Whatever the politics of an attack such as this, the human sadness of these sudden and unexpected deaths is always there. Yet America's reaction to the deaths in Nairobi and Dar es Salaam has so far been muted. That is partly because there have been fewer Americans killed than in previous incidents; partly, it is because there is no clear suspect as yet. But it also marks the passing of age: America is more numbed to these attacks than it was 20 years ago, and the way it sees itself and its role in the world is changing.

America's engagement in foreign affairs has always been problematic. It has been almost exactly 100 years since President William McKinley intervened in the war in Cuba against Spain in the name of "the cause of humanity", launching his country into a century of overseas activism. Until then, it had been keener on protecting its own interests at home, secure in the idea of itself as the promised land.

"America does not go abroad in search of monsters to destroy," said John Quincy Adams in 1821. "She might become the dictatress of the world. She would no longer be the ruler of her own spirit." After Cuba, America became a crusader-state which saw itself as engaged in a fight not just for power, but for right.

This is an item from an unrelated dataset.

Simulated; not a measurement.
{"formula": "Ba3Sr2Bi3", "space_group": "P6_3/mcm", "property": "Bader charges", "method": {"name": "r²SCAN+rVV10, with Bader's analysis of the density", "program": "our DFT code", "known_error": "In our tests on over 100 crystals, our DFT code's and VASP's mean charges of an element differed by 0.01 e in the median, and by about 0.3 e at most, in perchlorates, where our DFT code's match a calculation with all the electrons."}, "notes": ["A Bader charge is not an oxidation state: in a salt it's usually smaller, and in an alloy it also counts how the atoms share the space.", "Our own script averages the atoms' charges, and gives any maximum of the density on a bond between two like atoms of a non-metal or metalloid to those atoms.", "The values leave out spin–orbit coupling.", "The remaining notes are on the crystal's structure and ground state.", "Without spin–orbit coupling, the gap in r²SCAN+rVV10 of a compound of Pb, Bi or Po can be far wider than the real one, as it is in PbTe and Bi₂Te₃.", "r²SCAN+rVV10 can choose the wrong magnetic order, or give one to a crystal that really has none."], "caution": "The crystal's structure or ground state is in some doubt; see the notes after the results.", "values": {"mean_charges_e": {"Ba": 1.11, "Sr": 1.34, "Bi": -1.91}, "mean_basin_volumes_Å3": {"Ba": 34.5, "Sr": 23.1, "Bi": 57.6}, "electrons_outside_the_atoms_per_formula_unit": 0.29}, "structure": {"cell": {"a": 10.012, "c": 7.621}, "sites": [["Ba", "6g", 0.2534, 0, 0.25], ["Sr", "4d", "1/3", "2/3", 0], ["Bi", "6g", 0.6061, 0, 0.25]], "relaxed_in": "r²SCAN+rVV10", "starting_structure": "a calculated one from the Alexandria database"}, "ground_state": {"method": "r²SCAN+rVV10", "program": "our DFT code", "energy_above_hull_meV_per_atom": 8, "magnetic_order": "ferromagnetic", "kind_of_order_is_decided_in_this_method": false}, "notes_on_the_results": {"notes": ["The density has maxima away from the nuclei, whose 0.29 electrons per formula unit belong to no atom.", "The basins leave out 2% of the cell, where the density is under 0.001 electrons per bohr³ or belongs to no atom.", "The remaining notes are on the crystal's structure and ground state.", "The magnetic order is undecided, since a rougher run with opposed spins, which are slight within the atomic spheres, ended near or below parallel spins and wasn't followed up. DFT often gives a metal weak moments that the real one lacks, so this one's may not be real."]}, "run_times": {"this_property": ["Our DFT code, r²SCAN+rVV10 single point with Bader charges (16 atoms, 175 k-points, spin-polarised): 55 s on 16 vCPUs (AMD EPYC)."]}}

But it has always been sensitive to the risks and ravages of foreign engagement, and that crusade was interrupted twice: after the horrors of the First World War, and again in the 1970s, as the nation recoiled both from Vietnam and from the stories of the Church Commission's investigation into covert actions abroad. Both times, it was unwillingly led back into the world by Franklin Roosevelt and Ronald Reagan, both of whom believed that it had a duty to engage with its enemies.

Sometimes, that engagement has been very painful. In the past two decades, three events have seared themselves into American minds above all others. There were the harrowing, frustrating days of the Iranian Embassy hostage crisis, and the twisted, charred bodies of those who sought to rescue them. Then there was the crumpled fabric of the Marine barracks in Beirut, destroyed by a truck bomb in 1983, and the soldiers who came to Somalia in a flood of publicity, with arc lights and cameramen on the beach, but many of whom never left.

In the aftermath of these events, each time it was predicted that America would withdraw into itself, unable to absorb the loss. And each time there was a tactical withdrawal, away from the carnage. America is certainly far less willing to put soldiers in jeopardy than it was even 10 years ago. And it remains deeply wary of involvement in theatres such as the Balkans unless a secure exit strategy can be written from the outset. But though America's concern and involvement in foreign policy has diminished since 1989, it remains involved. The much-predicted decline into isolationism has not happened.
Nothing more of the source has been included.